What this exercise asks:
A. Using the big data course page, answer these questions.
(i) Which two Big data processing tools are named in its opening sentence?
(ii) What is scheduled for July 25?
(iii) How many students are recommended for each project group?
B. In one or two sentences, explain why the projects described in the big data course page will largely be applied assignments.

*** Reading text Section Begins ***

The goal is to provide experience and technical skills related to Big data processing tools like Flink and Spark, in addition, to make them acquainted with the functional programming style prevalent in concurrent and parallel programming for Big data. This module will teach them to develop big data mining and machine learning solutions for massive amounts of data.
Following is a tentative schedule of the topics we plan to cover and what the assignments will focus on. More details will be added as the course progresses.
One goal of this class is to get you to be comfortable with using a wide variety of tools (most of which are listed below). You are NOT expected to learn these tools on your own; we will provide step-by-step guidance on getting started with the tools and the actual assignments will be simple.
|Date||Lecture Topics and Materials||Assignments|
|April 18||Introduction: What is Big Data. Major tools used by data scientists. Class overview
|Lab 1: Setting up the environment and getting started with Scala.|
|May 2||Spark Fundamentals I
◎ Spark Programming Guide
◎ RDD and DataFrame API Examples
◎ Spark Cluster Overview
◎ Spark Configuration, Monitoring and tuning
|Lab 2: Getting started with Spark|
|May 9||Spark Fundamentals II
|Lab 3: Spark GraphX and Spark SQL operations|
|May 23|| Spark Fundamentals II (Spark ML), SANSA – Semantic Analytics Stack
|Lab 4: Spark ML and SANSA|
|July 25||Project Presentations|
Besides tutorials and worksheets to be posted publicly at the end of the semester, there will be some projects assigned to students. The best way to learn is by doing, so these will largely be applied assignments that provide hands-on experience with the basic skills taught during the lab.
You will have to choose one out of possible proposed projects. Each project is designed for group work and recommended to be worked on in groups of 3-4 students. It’s part of the project to work in a team.

*** Reading text Section Ends ***
*** Provided material Section Begins ***

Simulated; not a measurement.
{"formula": "Mn2FeI6", "space_group": "C2/m", "property": "relaxed structure and formation energy", "method": {"name": "r²SCAN+U+rVV10 (U = 1.7 eV on Mn and 2.5 eV on Fe)", "program": "our DFT code", "known_error": "On oxides and halides with a U in our tests, it missed measured formation enthalpies by 0.03 eV per atom and volumes by 2% on average. Its competing phases and elements may have used any of our builds. Put on one zero, their energies agreed within 0.13 meV per atom in nine of ten, but about one magnetic run in fifty ended in another state."}, "notes": ["A learned potential took the relaxation's first steps, and DFT finished it. No distortion of lower symmetry was looked for, except any that an order of spins or orbitals brings, so the crystal may be unstable against one.", "The values with spin–orbit coupling rest on a further run, with no atom moved and the spins started along c. All the others leave it out. In our tests on six compounds, our DFT code and VASP differed by 0.01 eV per atom on average in the coupling's effect on the formation energy.", "The hull is built from a list of measured and predicted phases of these elements, in the same method. Most of those were relaxed by a learned potential and then loosely by DFT, which in a few left the potential's cell as it was.", "The energies of the metals with a U, and of O₂, F₂ and Cl₂, each have a shift that is fitted to measured formation enthalpies.", "A label such as I1 counts that element's sites, in the structure's order.", "The formation energy is relative to Mn's fitted energy, Fe's fitted energy and solid I₂.", "Our list of phases has no other structure of this formula, so none was compared.", "Its gap is called direct or indirect in the zone of the magnetic cell, which is twice as large as the crystal's primitive cell and folds its bands.", "In our tests on five chlorides and bromides, the gap in r²SCAN with a U was up to 1.5 eV too narrow.", "With spin–orbit coupling a gap in r²SCAN+U+rVV10 is usually too narrow, so it needn't be nearer the real one than the gap without.", "r²SCAN+U+rVV10 can choose the wrong magnetic order, or give one to a crystal that really has none.", "With a U, an order of the d orbitals can distort a crystal far more than it really does."], "caution": "Some of these results are doubtful; see the notes after them.", "values": {"formation_energy_eV_per_atom": -0.708, "energy_above_hull_meV_per_atom": 1, "band_gap_eV": 2.37, "gap_is_direct": false, "least_direct_gap_eV": 2.45, "density_g_per_cm3": 5.12, "volume_Å3_per_atom": 33.41, "magnetic_order": "antiferromagnetic", "kind_of_order_is_decided_in_this_method": true, "net_moment_μB_per_formula_unit": 0.0, "formation_energy_with_spin_orbit_eV_per_atom": -0.69, "band_gap_with_spin_orbit_eV": 2.21, "dimensions_of_bonding": 2, "is_polar": false, "nearest_neighbours_Å": {"Fe–I": 2.84, "Mn–I": 2.9}, "neighbours": {"Mn": "6 I (4 at 2.90 and 2 at 2.93 Å) [MnI₆ octahedron]", "Fe": "6 I (2 at 2.84 and 4 at 2.88 Å) [FeI₆ octahedron]", "I1": "1 Fe at 2.84 Å and 2 Mn at 2.93 Å", "I2": "1 Fe at 2.88 Å and 2 Mn at 2.90 Å"}, "lowest_mixture_of_other_formulas": [{"formula": "MnI2", "space_group": "P-3m1", "share_of_atoms": 0.667, "formation_energy_eV_per_atom": -0.848, "structure_is_from": "the Materials Project"}, {"formula": "FeI2", "space_group": "C2/m", "share_of_atoms": 0.333, "formation_energy_eV_per_atom": -0.431, "structure_is_from": "the Materials Project"}], "energy_above_that_mixture_meV_per_atom": 1}, "structure": {"cell": {"a": 7.095, "b": 12.411, "c": 6.83, "beta": 90.18}, "sites": [["Mn", "4g", 0, 0.3314, 0], ["Fe", "2a", 0, 0, 0], ["I", "4i", 0.327, 0, 0.2406], ["I", "8j", 0.1644, 0.1647, 0.7571]], "relaxed_in": "r²SCAN+U+rVV10 (U = 1.7 eV on Mn and 2.5 eV on Fe)", "before_relaxation": {"source": "a calculated one from the Alexandria database", "space_group": "P-31m", "cell": {"a": 7.136, "c": 7.353}, "sites": [["Mn", "2c", "1/3", "2/3", 0], ["Fe", "1a", 0, 0, 0], ["I", "6k", 0.3273, 0, 0.2224]]}}, "notes_on_the_results": {"notes": ["The crystal's structure is within 0.1 Å of space group P-31m.", "The crystal's relaxation began in space group P-31m with 9 atoms in the primitive cell, and didn't keep that symmetry.", "Through its 6 I, Mn shares edges with 3 Mn and 3 Fe. Through its 6 I, Fe shares edges with 6 Mn.", "The strongest bonds, judged by their lengths, form layers, and the shortest contact between those is I–I at 4.21 Å.", "Occupations of the d shells' natural orbitals, out of 1 for each spin, with U = 2.5 eV on Fe and 1.7 eV on Mn: Mn, majority 1.00 × 5 and minority 0.11 × 2, 0.02 × 3; Fe, majority 1.00 × 5 and minority 0.99, 0.19, 0.10, 0.02 × 2.", "The electrons with a U may settle in several states, and this is the lowest that a search found in this cell. The orbitals with a U have less symmetry than the starting structure, and the atoms were free to follow.", "Its band edges weren't searched for again with spin–orbit coupling, so its gap with that may be too wide."]}, "run_times": {"relaxation_and_ground_state": ["The learned potential PET-OMat, first guess at the structure, which DFT may not use (9 atoms): 9 s on 4 vCPUs (AMD EPYC).", "Our DFT code, r²SCAN+U+rVV10 single point (9 atoms, 48 k-points, spin-polarised): 70 s on 4 vCPUs (Intel Xeon).", "Our DFT code, r²SCAN+U+rVV10 single point (18 atoms, 24 k-points, spin-polarised, light settings): 12 s on 16 vCPUs (AMD EPYC).", "Our DFT code, r²SCAN+U+rVV10 search for the lowest filling of the orbitals, 3 runs (spin-polarised, light settings): from 2.6 min (9 atoms, 8 k-points) to 14 min (9 atoms, 2×2×2 k-mesh) on 4 vCPUs (Intel Xeon), summing to 29 min.", "Our DFT code, r²SCAN+U+rVV10 single point, 17 runs (9 atoms, spin-polarised): from 21 s (32 k-points, light settings) to 79 s (96 k-points, light settings) on 4 vCPUs (Intel Xeon), summing to 12 min.", "Our DFT code, r²SCAN+U+rVV10 single point, 14 runs (18 atoms, spin-polarised, light settings): from 5 s (16 k-points) to 82 s (24 k-points) on 16 vCPUs, summing to 5.2 min.", "Our DFT code, r²SCAN+U+rVV10 relaxation, 7 runs (spin-polarised): from 21 s (9 atoms, 128 k-points, 2 steps) to 8.7 min (18 atoms, 64 k-points, 5 steps) on 16 vCPUs, summing to 11 min.", "Our DFT code, r²SCAN+U+rVV10 single point with band energies, 4 runs (18 atoms, spin-polarised): from 27 s (12 k-points, bands at 14 k-points) to 1.7 min (64 k-points, bands at 83 k-points) on 16 vCPUs, summing to 4.0 min.", "Our DFT code, r²SCAN+U+rVV10+SOC single point with band energies (18 atoms, 12 k-points, bands at 14 k-points): 50 s on 16 vCPUs (AMD EPYC).", "Together these used 8.6 vCPU-hours."]}}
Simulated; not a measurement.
{"formula": "BaCu6P4", "space_group": "I4/mmm", "property": "optical response and colour of a metal", "method": {"name": "r²SCAN", "program": "dft", "known_error": "In our tests on 21 metals, its reflectance near 633 nm missed the measured one by 4 percentage points in the median, but by 19 to 28 in copper, TiN and AuAl₂, and in an earlier test by 38 in VN."}, "notes": ["The spectrum is that of independent particles, without local fields or spin–orbit coupling. The free electrons' damping isn't calculated, but taken as 0.1 eV. The transitions between bands are smeared by 0.1 eV, and their lifetimes, which would smooth peaks and dips, are left out.", "A reflectance is a flat surface's at normal incidence, and the colour is that of its mirror reflection in daylight. They and ε are means over polarisations. The film is free-standing and has that mean ε, and the sunlight is AM1.5G. The sphere is far smaller than the wavelength, and a value for a range is a mean over photon energy. The dip is the lowest clear local minimum from 390 to 750 nm, and its place is only rough.", "r²SCAN puts the filled d bands of Cu too high, so any transitions from them begin too low, in a true metal by some tenths of an eV.", "The lowest plasmon is taken as the first energy at which ε₁ rises through zero with an ε₂ under 2, or under 5 if that zero is sharp. The strongest peak of energy loss can lie far higher."], "values": {"unscreened_plasma_energy_of_free_electrons_eV": 4.47, "least_unscreened_plasma_energy_over_polarisations_eV": 2.46, "polarisation_of_plasmon_and_onset": "across c", "lowest_plasmon_eV": 2.21, "interband_onset_eV": null, "width_of_clear_window_above_plasmon_eV": 0.0, "reflectance_percent": {"450 nm": 16, "550 nm": 23, "633 nm": 76, "650 nm": 80}, "permittivity_at_633_nm": {"ε1": -4.7, "ε2": 1.7}, "dip_in_reflectance": {"wavelength_nm": 520, "reflectance_percent": 11}, "interband_ε2": {"0.5 eV": 58, "0.75 eV": 35, "1 eV": 31, "1.25 eV": 17, "1.5 eV": 9.4, "2 eV": 1.4, "3 eV": 2.8, "5 eV": 9.5}, "plasmonic_quality_−ε1/ε2_at_633_nm": 2.8, "colour_CIELAB": {"L*": 64, "a*": 41, "b*": 29, "C*": 50}, "sunlight_absorbed_by_an_opaque_piece_percent": 39, "daylight_through_a_10_nm_film_percent": 81, "width_of_hyperbolic_range_eV": 0.0, "absorption_of_a_small_sphere_in_water_um2_per_um3": {"400 to 700 nm": 30, "700 to 1350 nm": 5.1}, "mean_interband_ε2_from_800_to_2500_nm": 28}, "structure": {"cell": {"a": 3.894, "c": 23.444}, "sites": [["Ba", "2a", 0, 0, 0], ["Cu", "4d", 0, 0.5, 0.25], ["Cu", "8g", 0, 0.5, 0.1335], ["P", "4e", 0, 0, 0.1934], ["P", "4e", 0, 0, 0.419]], "relaxed_in": "r²SCAN", "starting_structure": "a calculated one from the Alexandria database"}, "ground_state": {"method": "r²SCAN", "program": "dft", "energy_above_hull_meV_per_atom": 42, "magnetic_order": "none"}, "notes_on_the_results": {"notes": ["The free electrons' plasma energy is 4.47 eV (5.2 across c and 2.5 along c). The plasmon is given for light polarised across c, where the crystal conducts best. With the transitions between bands, the lowest plasmon lies at 2.21 eV, where that polarisation's ε₁ rises through zero and ε₂, with the free electrons' part, is 2.0. By axis, the lowest plasmons are: 2.21 eV across c and 2.32 eV (a zero at 0.31 eV is too damped) along c.", "Up to 8 eV, the mean ε₂ of the transitions between bands has a local peak of 15 at 4.4 eV. For light polarised across c, the ε₂ of the transitions between bands is already over 1 at 0.3 eV, the lowest energy that is looked at, so no onset is given. It is over 1 at the plasmon, so no clear window, in which it would stay under 1, opens there.", "At 633 nm, by axis, ε is −3.8 + 1.9i across c and −6.5 + 1.2i along c. Depending on the polarisation, it reflects 70% across c and 88% along c, a contrast of 18 points.", "Between 0.5 and 5 eV, a small sphere of it in water absorbs with its most prominent peak at 2.08 eV, where its cross-section for each volume is 106 μm² per μm³ and ε is −3.7 + 1.1i for the polarisation that absorbs most. The sphere's plasmon needs ε₁ near −3.5 and a small ε₂.", "From 4.48 eV to 4.75 eV, ε₁ is negative for one polarisation and positive for another, and that is the widest of several such stretches. But to count as hyperbolic it has to be larger in size than ε₂ in both, and no such range is 0.05 eV wide. Within that stretch it comes nearest at 4.63 eV, where ε is −1.8 + 12i across c and 1.9 + 13i along c."]}, "run_times": {"this_property": ["r²SCAN single point with independent-particle optics (11 atoms, 324 k-points, 162-point k-mesh for the optics, 133 bands, k·p interpolation between the k-points): 97 s on 4 vCPUs (AMD EPYC)."]}}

*** Provided material Section Ends ***

Per-task answers:
A.
(i) Flink and Spark
(ii) Project Presentations
(iii) 3-4 students

B. The best way to learn is by doing, so the assignments are largely applied and provide hands-on experience with the basic skills taught during the lab.